INSTRUCTIONS FOR THE TASK: Once you reach the line containing "Relaxed point defects in CsInSb (C2/m)" in the data below, restate each line word for word up to and including the one containing "Cs 0.907 -4.578 -2.801".

[[ DATA SECTION open ]]

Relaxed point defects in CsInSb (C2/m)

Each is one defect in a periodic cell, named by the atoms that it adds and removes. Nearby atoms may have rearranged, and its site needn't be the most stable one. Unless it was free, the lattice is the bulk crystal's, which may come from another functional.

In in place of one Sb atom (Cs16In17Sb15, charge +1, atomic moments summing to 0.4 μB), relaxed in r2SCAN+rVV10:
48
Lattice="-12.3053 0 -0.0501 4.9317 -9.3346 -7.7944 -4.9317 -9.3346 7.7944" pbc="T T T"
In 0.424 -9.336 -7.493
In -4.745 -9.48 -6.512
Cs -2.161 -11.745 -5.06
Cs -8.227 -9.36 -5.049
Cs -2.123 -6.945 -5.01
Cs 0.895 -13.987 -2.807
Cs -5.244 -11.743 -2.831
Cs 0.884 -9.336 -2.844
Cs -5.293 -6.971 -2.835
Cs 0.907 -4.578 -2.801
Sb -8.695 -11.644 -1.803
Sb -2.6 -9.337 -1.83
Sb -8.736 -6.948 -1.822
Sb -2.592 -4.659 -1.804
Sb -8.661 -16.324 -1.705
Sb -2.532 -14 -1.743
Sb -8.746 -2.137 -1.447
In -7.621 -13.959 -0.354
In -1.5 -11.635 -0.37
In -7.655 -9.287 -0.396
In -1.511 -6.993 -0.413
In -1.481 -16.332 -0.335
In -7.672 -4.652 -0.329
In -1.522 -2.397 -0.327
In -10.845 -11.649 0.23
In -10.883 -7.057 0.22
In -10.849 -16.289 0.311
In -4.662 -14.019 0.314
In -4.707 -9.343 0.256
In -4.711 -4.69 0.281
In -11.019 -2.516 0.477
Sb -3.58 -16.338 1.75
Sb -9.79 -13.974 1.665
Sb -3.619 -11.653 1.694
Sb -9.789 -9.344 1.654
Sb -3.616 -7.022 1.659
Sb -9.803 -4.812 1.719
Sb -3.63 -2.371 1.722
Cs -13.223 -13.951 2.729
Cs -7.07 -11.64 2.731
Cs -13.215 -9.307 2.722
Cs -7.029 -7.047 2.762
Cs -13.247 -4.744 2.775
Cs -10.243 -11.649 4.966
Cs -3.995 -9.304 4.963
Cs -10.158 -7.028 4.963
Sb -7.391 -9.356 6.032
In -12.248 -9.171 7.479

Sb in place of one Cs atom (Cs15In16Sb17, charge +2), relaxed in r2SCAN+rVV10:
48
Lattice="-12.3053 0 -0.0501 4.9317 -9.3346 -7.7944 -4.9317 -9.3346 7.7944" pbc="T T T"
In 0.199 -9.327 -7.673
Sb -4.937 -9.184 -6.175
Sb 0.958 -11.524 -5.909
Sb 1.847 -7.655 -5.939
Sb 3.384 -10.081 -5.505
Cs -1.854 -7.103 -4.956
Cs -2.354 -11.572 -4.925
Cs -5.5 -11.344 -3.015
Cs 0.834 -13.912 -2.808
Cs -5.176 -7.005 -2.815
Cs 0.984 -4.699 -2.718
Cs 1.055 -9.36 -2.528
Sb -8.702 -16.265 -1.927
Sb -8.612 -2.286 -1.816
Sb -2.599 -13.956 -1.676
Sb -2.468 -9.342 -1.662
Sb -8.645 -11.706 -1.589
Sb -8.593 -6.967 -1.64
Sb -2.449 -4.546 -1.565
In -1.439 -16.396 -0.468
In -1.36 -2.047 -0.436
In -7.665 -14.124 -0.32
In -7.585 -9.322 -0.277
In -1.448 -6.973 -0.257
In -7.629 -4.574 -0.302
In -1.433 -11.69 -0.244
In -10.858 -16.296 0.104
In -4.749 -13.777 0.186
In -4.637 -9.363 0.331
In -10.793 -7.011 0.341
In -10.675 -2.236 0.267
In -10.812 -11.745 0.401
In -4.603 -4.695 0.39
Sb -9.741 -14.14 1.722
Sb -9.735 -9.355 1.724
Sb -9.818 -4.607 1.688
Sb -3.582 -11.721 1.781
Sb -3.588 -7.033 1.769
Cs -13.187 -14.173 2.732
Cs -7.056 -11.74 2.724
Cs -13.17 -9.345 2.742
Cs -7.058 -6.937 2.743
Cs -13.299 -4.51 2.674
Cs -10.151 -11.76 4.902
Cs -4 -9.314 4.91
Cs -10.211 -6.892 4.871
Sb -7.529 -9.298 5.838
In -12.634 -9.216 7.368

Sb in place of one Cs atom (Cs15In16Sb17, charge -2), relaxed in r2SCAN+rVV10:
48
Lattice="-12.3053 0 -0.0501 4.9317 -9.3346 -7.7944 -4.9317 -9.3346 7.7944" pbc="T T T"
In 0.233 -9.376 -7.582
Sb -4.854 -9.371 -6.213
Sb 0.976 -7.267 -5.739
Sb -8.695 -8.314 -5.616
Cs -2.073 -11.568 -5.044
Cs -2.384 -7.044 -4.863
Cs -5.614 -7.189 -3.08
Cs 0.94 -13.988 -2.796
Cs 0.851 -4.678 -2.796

[[ DATA SECTION closed ]]
[[ DATA SECTION open ]]

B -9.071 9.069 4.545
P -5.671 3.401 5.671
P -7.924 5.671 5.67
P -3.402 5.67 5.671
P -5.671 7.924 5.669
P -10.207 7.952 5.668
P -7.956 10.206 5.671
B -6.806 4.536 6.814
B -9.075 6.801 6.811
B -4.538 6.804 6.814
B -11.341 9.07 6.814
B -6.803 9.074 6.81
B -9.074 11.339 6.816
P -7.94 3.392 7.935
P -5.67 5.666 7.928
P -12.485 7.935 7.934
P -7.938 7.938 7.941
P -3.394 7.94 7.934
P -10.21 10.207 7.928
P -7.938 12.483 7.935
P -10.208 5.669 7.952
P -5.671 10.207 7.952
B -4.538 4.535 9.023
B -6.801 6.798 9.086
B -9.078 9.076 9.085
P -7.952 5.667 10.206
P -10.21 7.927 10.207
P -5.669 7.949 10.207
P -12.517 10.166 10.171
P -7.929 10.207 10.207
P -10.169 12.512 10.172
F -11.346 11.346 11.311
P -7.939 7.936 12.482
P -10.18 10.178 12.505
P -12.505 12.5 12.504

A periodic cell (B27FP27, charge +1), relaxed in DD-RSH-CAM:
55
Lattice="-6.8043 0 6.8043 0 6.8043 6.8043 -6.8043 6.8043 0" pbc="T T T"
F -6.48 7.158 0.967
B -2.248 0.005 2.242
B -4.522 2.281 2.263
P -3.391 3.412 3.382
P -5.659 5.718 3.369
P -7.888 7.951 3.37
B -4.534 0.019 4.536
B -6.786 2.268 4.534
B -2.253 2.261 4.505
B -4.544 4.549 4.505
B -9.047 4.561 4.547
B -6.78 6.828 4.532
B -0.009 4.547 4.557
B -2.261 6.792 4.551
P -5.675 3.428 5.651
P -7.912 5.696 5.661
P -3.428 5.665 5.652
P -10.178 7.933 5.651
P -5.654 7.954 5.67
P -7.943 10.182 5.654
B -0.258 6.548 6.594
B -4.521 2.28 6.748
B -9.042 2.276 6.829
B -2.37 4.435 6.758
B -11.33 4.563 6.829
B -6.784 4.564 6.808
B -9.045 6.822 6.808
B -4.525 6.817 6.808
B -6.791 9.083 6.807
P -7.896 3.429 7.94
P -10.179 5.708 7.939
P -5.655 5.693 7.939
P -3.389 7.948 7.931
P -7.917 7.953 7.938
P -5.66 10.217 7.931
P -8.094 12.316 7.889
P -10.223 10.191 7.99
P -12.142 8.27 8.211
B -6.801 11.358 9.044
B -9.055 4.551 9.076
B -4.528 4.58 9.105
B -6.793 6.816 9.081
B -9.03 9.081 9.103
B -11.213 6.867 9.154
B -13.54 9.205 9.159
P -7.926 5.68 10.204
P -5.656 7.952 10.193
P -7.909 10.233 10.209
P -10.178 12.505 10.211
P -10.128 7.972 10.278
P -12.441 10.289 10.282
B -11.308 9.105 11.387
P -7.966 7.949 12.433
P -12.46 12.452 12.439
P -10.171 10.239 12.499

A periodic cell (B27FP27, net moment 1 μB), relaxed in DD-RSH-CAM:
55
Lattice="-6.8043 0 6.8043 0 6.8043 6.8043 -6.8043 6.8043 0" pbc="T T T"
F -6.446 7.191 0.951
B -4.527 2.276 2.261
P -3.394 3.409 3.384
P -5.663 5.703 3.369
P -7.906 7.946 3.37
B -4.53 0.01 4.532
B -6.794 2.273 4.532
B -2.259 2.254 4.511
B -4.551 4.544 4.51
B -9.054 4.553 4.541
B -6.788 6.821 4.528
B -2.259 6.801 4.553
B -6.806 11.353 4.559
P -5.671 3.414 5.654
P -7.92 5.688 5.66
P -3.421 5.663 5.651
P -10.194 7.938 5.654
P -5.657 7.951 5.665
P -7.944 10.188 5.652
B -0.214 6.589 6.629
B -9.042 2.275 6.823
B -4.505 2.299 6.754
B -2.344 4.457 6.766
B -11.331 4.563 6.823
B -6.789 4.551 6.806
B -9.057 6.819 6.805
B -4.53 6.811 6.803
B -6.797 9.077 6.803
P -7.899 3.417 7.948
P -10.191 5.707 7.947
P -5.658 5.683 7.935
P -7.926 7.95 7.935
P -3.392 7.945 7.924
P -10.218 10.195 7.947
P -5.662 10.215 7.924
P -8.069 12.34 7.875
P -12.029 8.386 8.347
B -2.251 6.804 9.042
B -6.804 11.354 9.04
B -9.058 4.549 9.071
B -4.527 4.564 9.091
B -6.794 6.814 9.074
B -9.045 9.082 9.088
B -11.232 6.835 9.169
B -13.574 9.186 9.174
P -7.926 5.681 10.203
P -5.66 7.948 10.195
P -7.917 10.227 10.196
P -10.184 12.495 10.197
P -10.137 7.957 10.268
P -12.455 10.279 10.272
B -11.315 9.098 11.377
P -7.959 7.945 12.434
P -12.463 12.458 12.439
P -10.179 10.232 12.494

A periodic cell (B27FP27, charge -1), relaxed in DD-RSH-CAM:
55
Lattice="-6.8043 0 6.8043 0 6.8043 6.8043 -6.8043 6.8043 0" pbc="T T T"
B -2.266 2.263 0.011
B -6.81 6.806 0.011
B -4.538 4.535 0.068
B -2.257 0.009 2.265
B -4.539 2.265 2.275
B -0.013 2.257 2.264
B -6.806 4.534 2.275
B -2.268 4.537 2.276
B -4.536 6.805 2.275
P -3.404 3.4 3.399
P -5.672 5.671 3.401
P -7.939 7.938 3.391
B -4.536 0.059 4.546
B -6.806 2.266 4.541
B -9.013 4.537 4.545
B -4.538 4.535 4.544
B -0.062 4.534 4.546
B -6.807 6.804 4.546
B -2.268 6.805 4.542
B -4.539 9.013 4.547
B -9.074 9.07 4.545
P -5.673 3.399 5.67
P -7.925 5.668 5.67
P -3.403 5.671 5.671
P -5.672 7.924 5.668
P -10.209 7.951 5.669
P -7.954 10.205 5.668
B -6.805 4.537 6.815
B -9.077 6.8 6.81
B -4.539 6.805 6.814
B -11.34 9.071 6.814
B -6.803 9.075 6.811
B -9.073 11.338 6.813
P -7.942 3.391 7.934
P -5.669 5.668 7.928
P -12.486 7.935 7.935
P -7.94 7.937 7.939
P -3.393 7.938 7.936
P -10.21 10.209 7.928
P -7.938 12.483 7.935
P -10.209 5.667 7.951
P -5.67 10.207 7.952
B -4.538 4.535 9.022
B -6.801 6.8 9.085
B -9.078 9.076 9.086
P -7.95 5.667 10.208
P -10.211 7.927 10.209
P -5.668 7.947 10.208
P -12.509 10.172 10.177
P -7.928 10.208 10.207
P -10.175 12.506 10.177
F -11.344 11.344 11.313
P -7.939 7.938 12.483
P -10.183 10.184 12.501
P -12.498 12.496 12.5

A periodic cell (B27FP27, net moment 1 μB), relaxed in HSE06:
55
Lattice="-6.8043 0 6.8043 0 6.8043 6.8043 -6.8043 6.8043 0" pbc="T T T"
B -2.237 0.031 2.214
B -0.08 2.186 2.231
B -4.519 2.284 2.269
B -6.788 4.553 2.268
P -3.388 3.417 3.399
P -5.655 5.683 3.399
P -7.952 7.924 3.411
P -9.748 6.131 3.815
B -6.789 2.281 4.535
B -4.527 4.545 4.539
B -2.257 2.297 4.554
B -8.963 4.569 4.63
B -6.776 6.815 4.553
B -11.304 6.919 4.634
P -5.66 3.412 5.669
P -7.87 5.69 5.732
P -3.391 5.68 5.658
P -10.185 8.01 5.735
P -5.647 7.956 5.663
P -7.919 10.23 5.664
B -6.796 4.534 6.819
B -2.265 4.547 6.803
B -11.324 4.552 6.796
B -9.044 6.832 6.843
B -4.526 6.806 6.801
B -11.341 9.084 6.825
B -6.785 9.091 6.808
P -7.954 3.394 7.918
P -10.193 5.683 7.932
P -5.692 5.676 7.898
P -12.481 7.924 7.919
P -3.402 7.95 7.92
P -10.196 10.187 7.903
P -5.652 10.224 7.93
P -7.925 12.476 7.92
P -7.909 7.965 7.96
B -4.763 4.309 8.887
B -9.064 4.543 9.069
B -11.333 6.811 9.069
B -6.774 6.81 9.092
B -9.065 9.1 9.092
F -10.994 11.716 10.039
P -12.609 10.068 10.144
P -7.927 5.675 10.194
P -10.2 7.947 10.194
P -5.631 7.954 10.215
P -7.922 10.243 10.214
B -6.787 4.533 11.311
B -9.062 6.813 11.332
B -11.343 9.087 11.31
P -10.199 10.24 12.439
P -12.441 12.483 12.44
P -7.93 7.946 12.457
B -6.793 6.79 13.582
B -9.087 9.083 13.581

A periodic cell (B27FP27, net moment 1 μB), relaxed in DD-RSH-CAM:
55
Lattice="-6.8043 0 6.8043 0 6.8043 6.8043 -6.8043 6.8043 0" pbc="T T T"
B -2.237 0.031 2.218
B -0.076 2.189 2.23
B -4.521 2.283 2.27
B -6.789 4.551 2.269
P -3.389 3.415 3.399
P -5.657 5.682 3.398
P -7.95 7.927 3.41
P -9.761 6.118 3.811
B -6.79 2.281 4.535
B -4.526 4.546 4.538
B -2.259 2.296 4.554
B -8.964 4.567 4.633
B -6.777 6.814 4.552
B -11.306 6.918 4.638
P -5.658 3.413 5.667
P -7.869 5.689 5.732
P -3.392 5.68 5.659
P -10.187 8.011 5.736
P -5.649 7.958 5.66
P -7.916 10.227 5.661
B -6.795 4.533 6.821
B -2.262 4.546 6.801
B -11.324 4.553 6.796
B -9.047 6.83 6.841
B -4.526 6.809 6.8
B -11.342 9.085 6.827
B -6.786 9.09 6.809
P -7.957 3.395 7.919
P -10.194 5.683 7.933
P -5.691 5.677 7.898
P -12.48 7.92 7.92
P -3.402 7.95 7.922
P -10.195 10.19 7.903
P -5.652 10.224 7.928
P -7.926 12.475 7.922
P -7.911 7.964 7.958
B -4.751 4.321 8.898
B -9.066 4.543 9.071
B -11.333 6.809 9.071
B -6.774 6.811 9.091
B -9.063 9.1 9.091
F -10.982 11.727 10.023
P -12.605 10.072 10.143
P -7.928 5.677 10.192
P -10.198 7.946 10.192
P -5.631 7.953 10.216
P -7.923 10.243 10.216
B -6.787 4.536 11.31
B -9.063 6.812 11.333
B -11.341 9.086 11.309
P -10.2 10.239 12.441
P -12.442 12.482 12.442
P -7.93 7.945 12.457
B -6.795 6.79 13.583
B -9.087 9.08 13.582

[[ DATA SECTION closed ]]

PROBLEM SOLUTION:
Relaxed point defects in CsInSb (C2/m)

Each is one defect in a periodic cell, named by the atoms that it adds and removes. Nearby atoms may have rearranged, and its site needn't be the most stable one. Unless it was free, the lattice is the bulk crystal's, which may come from another functional.

In in place of one Sb atom (Cs16In17Sb15, charge +1, atomic moments summing to 0.4 μB), relaxed in r2SCAN+rVV10:
48
Lattice="-12.3053 0 -0.0501 4.9317 -9.3346 -7.7944 -4.9317 -9.3346 7.7944" pbc="T T T"
In 0.424 -9.336 -7.493
In -4.745 -9.48 -6.512
Cs -2.161 -11.745 -5.06
Cs -8.227 -9.36 -5.049
Cs -2.123 -6.945 -5.01
Cs 0.895 -13.987 -2.807
Cs -5.244 -11.743 -2.831
Cs 0.884 -9.336 -2.844
Cs -5.293 -6.971 -2.835
Cs 0.907 -4.578 -2.801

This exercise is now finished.